Some of you have asked to share more information on Truth Talking: Voices from the Waves, the half-hour documentary on climate change and its impact on the South Pacific people that we produced in 2002.
It was the first-ever documentary on climate change and the South Pacific, made by a native Pacific islander (all films till then had been made by visiting foreign film crews). Directed and produced by Bernadette Masianini of Fiji (photo on extreme right below), its story was based on the experience and impressions of two teenagers growing up on two islands, a girl and boy, both facing uncertain futures.
Here’s what I wrote for the Truth Talking book that accompanied the film series.
Dilagi loves her village. Her parents and grandparents, and generations before them, were born and raised in this village. Her family has lived here for centuries, but by the time Dilagi has children of her own, her village might no longer exist.
In Fiji, where Dilagi lives, traditions and cultures are rooted in the home; the village is an integral part of a person’s identity. Like most of the eight million people who live in the Pacific island states, Dilagi’s village is located close to the sea. The bounty of the ocean has long sustained the islanders, but now the same waters have begun to threaten their future. Every year, the shoreline seems to move a little inland, and the beach gets a bit smaller. Before the current century ends, according to scientific projections, many low-lying Pacific islands will go under the rising seas either in part or full – and their histories, traditions and unique cultures will be lost forever.
Dilagi is somewhat aware of this perilous future, but can do nothing about it. The changes in global climate that are causing sea levels to rise and triggering severe storms and cyclones are the result of pollution and environmental degradation generated thousands of miles away in the industrialised world. Says Dilagi: “The villagers cannot understand why the waves are coming on to shore. They think these are signs that the end of the world is near.”
The Pacific contains 22 states, made up of thousands of small islands, with a multitude of cultures and traditions. Diverse as they are, they all share Dilagi and her neighbours’ concerns about the future.

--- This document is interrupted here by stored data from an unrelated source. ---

Q: What does r2SCAN meta-GGA give for indium aluminum nitride (In2Al3N5) (space group R-3m, rhombohedral)?
A: The cell parameter a is 3.031 Å, the cell length c is 37.65 Å, the mass density is 6.331 g/cm³ and the nearest-neighbor distance averaged over all atoms is 2.114 Å.

Task: estimate the HSE06 hybrid DFT result for magnesium metavanadate (space group Amm2, orthorhombic).
Answer: cell parameter a 5.124 Å, b 5.423 Å, cell length c 9.612 Å, mass density 2.763 g/cm³ and nearest-neighbor distance averaged over all atoms 1.739 Å

Task: estimate the r2SCAN meta-GGA result for IrAsTe (space group Pca21, orthorhombic).
Answer: cell parameter a 6.204 Å, b 6.215 Å, cell length c 6.205 Å, mass density 10.96 g/cm³ and nearest-neighbor distance averaged over all atoms 2.538 Å
Measurements on IrAsTe (pyrite-type derivative) find a density of 11.19 g/cm³ (298 K, X-ray density).

Task: estimate the r2SCAN meta-GGA result for NbW3CN3 (space group Amm2, orthorhombic).
Answer: cell parameter a 2.848 Å, b 5.805 Å, cell length c 10.06 Å, mass density 13.94 g/cm³ and nearest-neighbor distance averaged over all atoms 2.185 Å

Two thousand and five hundred kilometres north-east of Fiji, sitting on the island of Kiribati, Bernard stares at the same ocean that seems to be lashing out at his tiny island nation with increasing force every year. One of the lowest lying islands in the world, no place on Kiribati is higher than four metres (13 feet).
Building sea walls has provided only a temporary respite against the waves. Not even the grave yards or tombstones are spared. Bernard visits Mrs Saipolua’s house, which she has had to move twice to escape from rising seas. In her backyard, the gravestones of ancestors are being constantly battered by the waves. “Even the final resting places of our loved ones are not spared…the sea action had cracked the gravestones,” she says.
“With our islands being so small, the sea is our biggest resource,” says Bernard. “Over the years, the generations have perfected the ways to use the oceans respectfully for our survival. Ironically, it is the very ocean on which we depend that now threatens us.”
All Pacific islands – including Kiribati and Fiji — have their own unique culture and traditions. They may share the world’s largest ocean and sometimes common ethnicity, but no two island cultures are the same. From the way they collect their food to how they celebrate festivals, their traditions revolve around the geography and natural resources of the islands and the sea.
In this intricate tapestry weaving islands with humans, everything has a place and purpose. For example, the traditional dances entertain and also record the people’s history. Costumes for these dances are produced from plants unique to the Pacific and decorative garlands are made from the brightly coloured flowers. Extreme weather events and climate anomalies that now threaten the environment of these islands may soon drive many plants and animals into extinction. As Bernard asks, “If changes to the climate affect our environment, how long will these aspects of our culture survive?”
For a majority of Pacific island people, climate change is a very real concern that is already impacting them; it’s not a doomsday scenario sometime in the future. Closely linked as they are to their islands and the sea, they just cannot accept relocation in a far away land as a survival option.
“Everything I need in my life is here on this island — my elders, my parents, my friends,” says Bernard. “I cannot imagine life anywhere else, and I cannot imagine that I might have to go and live in another country if my islands are no longer habitable….”
From across the sea, Dilagi agrees: “Our villagers have lived here for hundreds of years. Their traditions and cultures are rooted in this area. They cannot imagine life anywhere else.”